While the presentation successfully laid out a sweeping vision for a restructured postseason, the room quickly divided over the finer details of how a high school football champion should be crowned in the Commonwealth.

The vast majority of the committee’s proposal sailed through the morning session without pushback, finding easy consensus on several core tenets designed to modernize the high school football calendar. Under the presented framework, the state would transition to a nine-week regular season featuring newly re-aligned divisions, with each division housing a minimum of 30 schools.

In a significant shift toward a purely power ranking based postseason model, the proposal would eliminate the traditional minimum win requirement to qualify for the playoffs, opting instead to seed teams for the Super 8 strictly by power rankings. Furthermore, the committee made sure to preserve Thanksgiving rivalry games exactly as they are, while simultaneously mandating that no selected teams would be allowed to opt out of the Super 8 bracket.
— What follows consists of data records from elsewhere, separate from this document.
Crystal	Symmetry	Case	Method	Remark	Result
La3Nb0.5Sb0.5O7	Cmcm	random alloy	hybrid DFT (HSE06)	The cell didn't keep the structure that is given, since the atoms of one kind of site moved 0.12 Å together, so its values are those of a distorted form	computed band gap 4.59 eV
cubic AlSb	-	C_{Sb} center	hybrid DFT (HSE06)	-	(-1/0) acceptor level above the valence band 0.06 eV; (-1/0) acceptor level below the conduction band 1.71 eV
(1 1 3) Cu₂ZnSiSe₂S₂ surface	Fmm2	terminated by Se over Si, from the bulk band edges	DFT (r2SCAN)	-	ionization potential (IP) 5.14 eV
zinc blende CdTe	-	(V_{Te}–Hᵢ) defect complex	DFT (r2SCAN)	-	(+1/+3) transition level above the valence band -0.25 eV; (-1/+1) transition level above the valence band 1.11 eV
(01-12) Ba₂La₂ZnW₂O₁₂ surface	R-3	terminated by O over La, from the bulk band edges	DFT (r2SCAN)	-	ionization potential (IP) 5.34 eV
LiInW2O8	C2/c	(010) surface, ending in 4 O over In, from the bulk band edges	DFT (r2SCAN)	-	ionization potential (IP) 7.57 eV
Fe₀.₂₅Zn₀.₇₅V₂O₄	I4₁/a	random substitutional alloy	r²SCAN+U	-	average volume per atom 10.7 Å³ per atom
(2 0 -1) Sc₅AsTe₅ surface	C2/m	terminated by Sc₃AsTe₂ over Sc	r²SCAN+rVV10	-	vacuum work function 3.59 eV
(0 0 1) Bi₂B₈O₁₅ surface	P-1	terminated by O over BiB₂O₂	DFT (r2SCAN)	-	unoccupied surface-state depth (Ec − Ess) 0.75 eV; average surface stress (fxx + fyy)/2 (positive in tension) -0.4 N/m
Fe2AlGe	P4/mmm	(100) surface, ending in FeAl over FeGe and, on the other side, ending in FeGe over FeAl	DFT (r2SCAN)	-	mean surface excess energy per unit area 1.40 J m⁻²; mean surface stress (fxx + fyy)/2 (tension positive) 2.0 N/m
(1 1 0) BaRuZn₂Ga surface	P4/mmm	terminated by half a plane of Zn over BaRuGa	DFT (r2SCAN)	-	vacuum work function 3.53 eV
Y₄Ti₃GeO₁₄	R-3m	V_{Y} center, site at 0 0 0, multiplicity 3, Wyckoff letter a	hybrid DFT (HSE06)	-	(0/+3) transition level above the valence band 0.82 eV; (0/+3) transition level below the conduction band 3.67 eV
(0 0 1) MgAl₂ surface	I4₁/amd	terminated by MgAl over 2 Al	DFT (r2SCAN)	-	average surface stress (fxx + fyy)/2 (positive in tension) 1.8 N/m
Zr5Ga3	P63/mcm	(10-11) surface, ending in half a plane of Zr over Ga, Zr, ZrGa, Zr, Ga and 2 Zr	DFT (r2SCAN)	-	vacuum work function 3.52 eV
(0 0 1) Mg₄W₂O₉ surface	C2/c	terminated by Mg over 3 O	r²SCAN+U	-	offset of occupied surface levels above the VB edge 0.11 eV; average surface stress (fxx + fyy)/2 (positive in tension) -2.5 N/m
C₄H₈ClCuOS	P2₁/c	-	r²SCAN+rVV10	-	exfoliation energy 15.3 meV/Å²; energy cost per atom of exfoliating a layer 17 meV per atom; monolayer ionization energy 5.12 eV; monolayer electron affinity 1.65 eV; layer thickness between outermost atomic planes 9.02 Å
(0001) In₆MoO₁₂ surface	R-3	terminated by 3 O over 3 O and 3 In, from the bulk band edges	hybrid DFT (HSE06)	-	ionization potential (IP) 8.00 eV
delafossite CuGaO2	R-3m	O vacancy	DD-RSH-CAM	further charges may be stable	(+1/+2) double donor level above the valence band 0.68 eV; (+1/+2) double donor level below the conduction band 2.50 eV; (0/+1) donor level above the valence band 1.34 eV; (0/+1) donor level below the conduction band 1.83 eV
Y₂FeCo	R3m	-	r²SCAN+rVV10	-	magnetization M 0.00 μ_B/atom
ordered Mg₀.₇₅Zn₀.₂₅O	P-43m	Li_{Zn} center, at the allowed chemical potentials that minimize its formation energy	r²SCAN with HSE06 band edges	further charges may be stable	ΔHf (EF = E_VBM + Eg/2) 1.13 eV
Pd7P3	R-3	(11-20) surface, ending in 2 Pd over P	DFT (r2SCAN)	-	vacuum work function 4.94 eV
ivsite (Na₃(HSO₄)(SO₄))	-	(0 0 1)-oriented surface, terminated by O over Na (out of NaO), O (out of NaO) and SO	DFT (r2SCAN)	-	average surface stress (fxx + fyy)/2 (positive in tension) 0.1 N/m
BaGaAlSe4	P4/nbm	(100) surface, ending in 2 Se over BaGaAl, from the bulk band edges	r²SCAN+rVV10	-	ionization potential (IP) 6.22 eV
Sr₂Bi₂Ti₂OF₂	I4/mmm	dilute N_{O} center	DFT (r2SCAN)	with a chemical potential of -5.67 eV for the replaced atom	solution energy relative to the elemental solute -3.21 eV
(11-20) Ca₃Ir(CN)₃ surface	P6₃/m	terminated by N (out of CN) over Ca (out of CaC), N, C (out of CaC), Ca, C (out of CN) and CaN, from the bulk band edges	hybrid DFT (HSE06)	-	ionization potential (IP) 3.49 eV
monoclinic ZrO₂	-	V_{Zr}-mediated Ge_{Zr} diffusion, q=-4	DFT (r2SCAN)	this method missed its lab check	migration energy along the [0 0 1] direction 2.57 eV
ErGa	Cmcm	(110) surface, ending in Er over Ga	DFT (r2SCAN)	-	Er surface-atom displacement along the outward normal, referenced to the slab center -0.31 Å
(0 0 1) Sr₃Pd₂Sn₄ surface	C2/m	terminated by Pd over Sn	DFT (r2SCAN)	-	vacuum work function 3.86 eV
Co₀.₇₅Mn₀.₂₅Sn₂	I4/mcm	random substitutional alloy	DFT (r2SCAN)	-	average magnitude of the local Co spin moment (atomic spheres) 0.92 μB; average magnitude of the local Mn spin moment (atomic spheres) 3.38 μB
(10-11) Co₃GaGe₂ surface	P6/mmm	terminated by Ge over CoGa	DFT (r2SCAN)	-	vacuum work function 4.78 eV
orthorhombic LiInSe₂	-	Seᵢ center	DD-RSH-CAM	-	(+1/+2) double donor level above the valence band 0.79 eV; (+1/+2) double donor level below the conduction band 2.51 eV; (0/+1) donor level above the valence band 0.88 eV; (0/+1) donor level below the conduction band 2.43 eV; (-2/0) transition level above the valence band 2.99 eV; (-2/0) transition level below the conduction band 0.32 eV
Ge₀.₃₇₁Cd₀.₆₂₉Te	F-43m	random substitutional alloy	r²SCAN+rVV10	The cell didn't keep the structure that is given, since its atoms moved up to 1.2 Å from their sites and it was strained by 14%, so its values are those of a distorted form	E_f -0.23 eV/atom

The atmosphere shifted however into a rigorous 90-minute debate when the conversation turned to the proposal’s most restrictive measures. Two polarizing issues dominated the conversation, drawing a line between committee members eager for an elite, competitive tier and those worried about limiting postseason access.

The first major point of contention centered on a drastic reduction in playoff density, which would slash the number of qualifying postseason teams from 16 down to just eight per division. The second point emerged over the exclusive nature of the proposed Super 8 itself, as the current language limits the tournament strictly to powerhouse programs from Divisions 1 and 2, effectively locking out smaller schools regardless of their regular-season record.

While Tuesday’s debate highlighted a clear philosophical divide on equity and access in high school sports, it served as a preliminary discussion rather than a final decision.

No official vote was taken on the floor in Franklin. Instead, the Tournament Management Committee has officially moved forward by setting a definitive date to resolve the matter. The fate of the Football Super 8 amd the proposal itself will be decided once and for all during a virtual voting meeting scheduled for June 18.